| Daynotes On a Budget Last Updated : Monday, 07 January, 2002 at 08:45 PM -0600 |
Monday,
January 7, 2002
Sure, there's a whole can of worms out there to open right now, and me with a big, new, shiny can opener...
Seems our local schools have run into some budget crunches. Some no doubt from their own fault, and some from a change in state aid which is a change from previous year's operations.
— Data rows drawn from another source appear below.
Compound & Symmetry & Case & Theory & Energy to exchange two nearby atoms [eV] \\
\hline
Ru2FeAl & P4/mmm & Al–Ru exchange defect, charge: 0 & ML-r²SCAN & 1.06 \\
Sr2NiFeO6 & Fm-3m & Ni and Fe on each other's sites, charge: 0 & ML-r2SCAN+U & 0.26 \\
Cr2Ru5 & C2/c & Cr–Ru exchange defect, charge: 0 & ML-r²SCAN & -0.01 \\
Sr3LaAg2O8 & Amm2 & La–Sr exchange defect, charge: 0 & ML-r²SCAN & -0.17 \\
Li2CdF4 & Pnma & Li and Cd on each other's sites, charge: 0 & ML-r²SCAN & 0.97 \\
Y3Ni4B4C3 & I4/mmm & Y and B on each other's sites, charge: 0 & ML-r²SCAN & 6.00 \\
Cu2ZrZn & P63/mmc & Cu–Zn exchange defect, charge: 0 & ML-r²SCAN & 0.38 \\
ordered AlSb0.125As0.875 & F-43m & As–Sb exchange defect, charge: 0 & ML-r²SCAN & -0.33 \\
Mn2NiPt6N6 & C2/c & Ni and Pt on each other's sites, charge: 0 & ML-r²SCAN & 0.02 \\
ScRhZn2 & I4/mmm & Zn and Rh on each other's sites, charge: 0 & ML-r²SCAN & 0.80 \\
LaAg4Sn & F-43m & Sn and Ag on each other's sites, charge: 0 & ML-r²SCAN & 0.43 \\
ZrRhPdAu & Pmmm & Au–Pd exchange defect, charge: 0 & ML-r²SCAN & 0.20 \\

So, as usual, the first reaction of most districts was to "raise more money." When those efforts failed, they turned to "cut costs." And inevitably, there are highly-paid administrators who come on-board to "aid in the situation." One of the most recent was David Jennings. Mr. Jennings, a former member of the state legislature (I think he was Speaker of the house) moved from that job to head the local Chamber of Commerce. Where he jumped from there to the Minneapolis School District last month to a six-figure salary as a "troubleshooter" I wondered why there was all that money laying around. After all, they've got something like a $10,000,000 shortfall...
But that's only part of the problem.
When it comes to cuts, schools invariably look to protect the core stuff - Readin', writin', and 'Rithmatic, if one believes in the three "R"s. But let me tell you a little story...
I was mostly an indifferent student. In grade school (or the first eight years of "formal schooling" from age 6-14, in my case), I was rarely challenged by the materials. My school lacked anything along the lines of a "gifted" program, for which I'd have had trouble qualifying anyway, since I didn't have much of a work ethic. Homework was something to be avoided with a passion. In fact, in seventh grade, I succeeded in not turning in a single religion assignment the whole year long. Pretty pathetic.
In high school, I was more challenged - some by the material, and some small amount by the teachers. I developed a work ethic which suited me - if the work was easy or interesting, I'd do it right there in class during the assigned work-time, or in study periods later, as soon as I could. If the work was either difficult or boring, it would wait until the very, very last minute. The writing and re-writing and re-drafting which other kids went through seemed such a waste - I could write first-draft-final stuff which, with some small revisions, would regularly get A/A- work.
Which was how I managed. During the daily work, I'd sluff by, and when it came to the big projects, I'd gear up, do those well, and pass the class with a C or occasionally a low B.
But there was always Freshman Algebra.
The year I was a freshman in high school, one of the sections of Freshman algebra was taught by our high school wrestling coach. That this individual was adjudicated competent to teach anyone anything other than shoe-tying was an indictment of the entire post-secondary educational system. If he had to teach someone how to get out of a wet paper bag, that individual would be mourned yet today. This fellow put the capital F and the "OOL" in FOOL. Just one kid in my freshman class managed to come out of it with a C, and only because he was pretty sharp in math, and tutored me... Where I passed with a B+ (first quarter), D+ (second), D (third), and D- (fourth quarter). That gave me a C- for the year, which was just barely safe.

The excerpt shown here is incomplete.